A pitch synchronous approach to design voice conversion system using source-filter correlation

  • Authors:
  • Rabul Hussain Laskar;Kalyan Banerjee;Fazal Ahmed Talukdar;K. Sreenivasa Rao

  • Affiliations:
  • Department of Electronics & Communication Engineering, National Institute of Technology, Silchar, India;Department of Electronics & Communication Engineering, National Institute of Technology, Silchar, India;Department of Electronics & Communication Engineering, National Institute of Technology, Silchar, India;School of Information Technology, IIT Kharagpur, Kharagpur, India 721302

  • Venue:
  • International Journal of Speech Technology
  • Year:
  • 2012

Quantified Score

Hi-index 0.00

Visualization

Abstract

We propose a pitch synchronous approach to design the voice conversion system taking into account the correlation between the excitation signal and vocal tract system characteristics of speech production mechanism.

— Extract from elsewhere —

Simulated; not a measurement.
{"formula": "LiPm2OsO6", "space_group": "P2_1/c", "property": "magnetic ground state among collinear orders", "method": {"name": "r²SCAN", "program": "our DFT code", "known_error": "On insulators without a U in our tests, it told rightly whether a magnet has a net moment or is an antiferromagnet in 124 of 135, missed measured ordered moments by 0.4 μB on average, and gave an order to 9 of 22 that really have none. Its competing phases and elements may have used any of our builds. Put on one zero, their energies agreed within 0.13 meV per atom in nine of ten, but about one magnetic run in fifty ended in another state."}, "notes": ["The moments are spins alone, and a site's is that within a sphere whose radius is about 0.4 of its atom's shortest bond. That holds only a third to three quarters of a 4d or 5d ion's spin.", "A label such as O1 counts that element's sites, in the structure's order.", "The values with spin–orbit coupling rest on a further run, with no atom moved and the spins started along c. All the others leave it out. That run, and the one without it on the same k-points, are VASP's in r²SCAN, since our DFT code can't add it with our PAW files that hold 4f electrons in the core. VASP's hold them there too.", "Pm is calculated as trivalent, with its 4f electrons held in the core, so their moment and levels are left out. Its PAW file is pslibrary's, regenerated with an added f projector that was set by agreement with VASP.", "With spin–orbit coupling a gap in r²SCAN is usually too narrow, so it needn't be nearer the real one than the gap without.", "The ground state's values with spin–orbit coupling are our DFT code's without it, plus the changes that VASP finds in r²SCAN, since our DFT code can't add it with our PAW files that hold 4f electrons in the core.", "The magnetic orders were compared without spin–orbit coupling, which is strong on Os, and can change which is lowest."], "caution": "Some of these results are doubtful; see the notes after them.", "structure": {"cell": {"a": 5.399, "b": 5.765, "c": 9.353, "beta": 124.63}, "sites": [["Li", "2a", 0, 0, 0], ["Pm", "4e", 0.2314, 0.0712, 0.7488], ["Os", "2d", 0.5, 0, 0.5], ["O", "4e", 0.1548, 0.1854, 0.4517], ["O", "4e", 0.2665, 0.7112, 0.4465], ["O", "4e", 0.3548, 0.0315, 0.2554]], "relaxed_in": "r²SCAN", "starting_structure": "a calculated one from the Alexandria database"}, "values": {"magnetic_order_without_4f_moments": "antiferromagnetic", "kind_of_order_is_decided_in_this_method": true, "net_moment_without_4f_moments_μB_per_formula_unit": 0.0, "site_moments_without_4f_moments_μB": {"Os": [1.34, -1.34], "O1": [0.13, -0.13], "O2": [0.11, -0.11], "O3": [0.12, -0.12]}, "with_spin_orbit": {"sizes_of_spin_moments_without_4f_moments_μB": {"Os": 1.31}}, "without_it_on_the_same_k_points": {"sizes_of_spin_moments_without_4f_moments_μB": {"Os": 1.35}}, "list_of_orders": [{"order": "the ground state's order (spins opposed in all of the Os–Os pairs at 5.40 Å, half at 5.49 Å and all at 5.77 Å)", "energy_meV_per_magnetic_atom": -20}, {"order": "spins opposed in none of the Os–Os pairs at 5.40 Å, half at 5.49 Å and all at 5.77 Å", "energy_meV_per_magnetic_atom": -19.5}, {"order": "spins opposed in none of the Os–Os pairs at 5.40 Å, all at 5.49 Å and none at 5.77 Å", "energy_meV_per_magnetic_atom": -18.8}, {"order": "spins opposed in all of the Os–Os pairs at 5.40 Å, none at 5.49 Å and none at 5.77 Å", "energy_meV_per_magnetic_atom": -12.4}, {"order": "parallel spins", "energy_meV_per_magnetic_atom": 0}]}, "ground_state": {"method": "r²SCAN", "program": "our DFT code", "energy_above_hull_meV_per_atom": 0}, "notes_on_the_results": {"notes": ["By their coarse meshes of k-points, the list's energies can be several meV off.", "Spins are opposed in all of the Os–Os pairs at 5.40 Å and in half at 5.49 Å. The spins form alternating (1 1 −1) layers, 3.9 Å apart.", "This is the lowest state found from nine collinear starts. The list's distances and energies, per Os, are from rougher runs with fewer k-points, on the structure relaxed from parallel spins. With the two compared states relaxed and with the full k-points, this state lies 20 meV per Os below parallel spins. The list leaves out further states, from −10.9 up.", "By our own fit to the orders' energies, the couplings compete. So a non-collinear order, which this search leaves out, may be lower.", "The ground state's band edges weren't searched for again with spin–orbit coupling, so its gap with that may be too wide.", "Without a U, the gap in r²SCAN of a compound with moments on an open d shell can be several times too narrow."]}}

The glottal closure instants (GCIs) also known as epochs are used as anchor points for analysis and synthesis of the speech signal. The Gaussian mixture model (GMM) is considered to be the state-of-art method for vocal tract modification in a voice conversion framework. However, the GMM based models generate overly-smooth utterances and need to be tuned according to the amount of available training data. In this paper, we propose the support vector machine multi-regressor (M-SVR) based model that requires less tuning parameters to capture a mapping function between the vocal tract characteristics of the source and the target speaker. The prosodic features are modified using epoch based method and compared with the baseline pitch synchronous overlap and add (PSOLA) based method for pitch and time scale modification. The linear prediction residual (LP residual) signal corresponding to each frame of the converted vocal tract transfer function is selected from the target residual codebook using a modified cost function. The cost function is calculated based on mapped vocal tract transfer function and its dynamics along with minimum residual phase, pitch period and energy differences with the codebook entries. The LP residual signal corresponding to the target speaker is generated by concatenating the selected frame and its previous frame so as to retain the maximum information around the GCIs. The proposed system is also tested using GMM based model for vocal tract modification. The average mean opinion score (MOS) and ABX test results are 3.95 and 85 for GMM based system and 3.98 and 86 for the M-SVR based system respectively. The subjective and objective evaluation results suggest that the proposed M-SVR based model for vocal tract modification combined with modified residual selection and epoch based model for prosody modification can provide a good quality synthesized target output. The results also suggest that the proposed integrated system performs slightly better than the GMM based baseline system designed using either epoch based or PSOLA based model for prosody modification.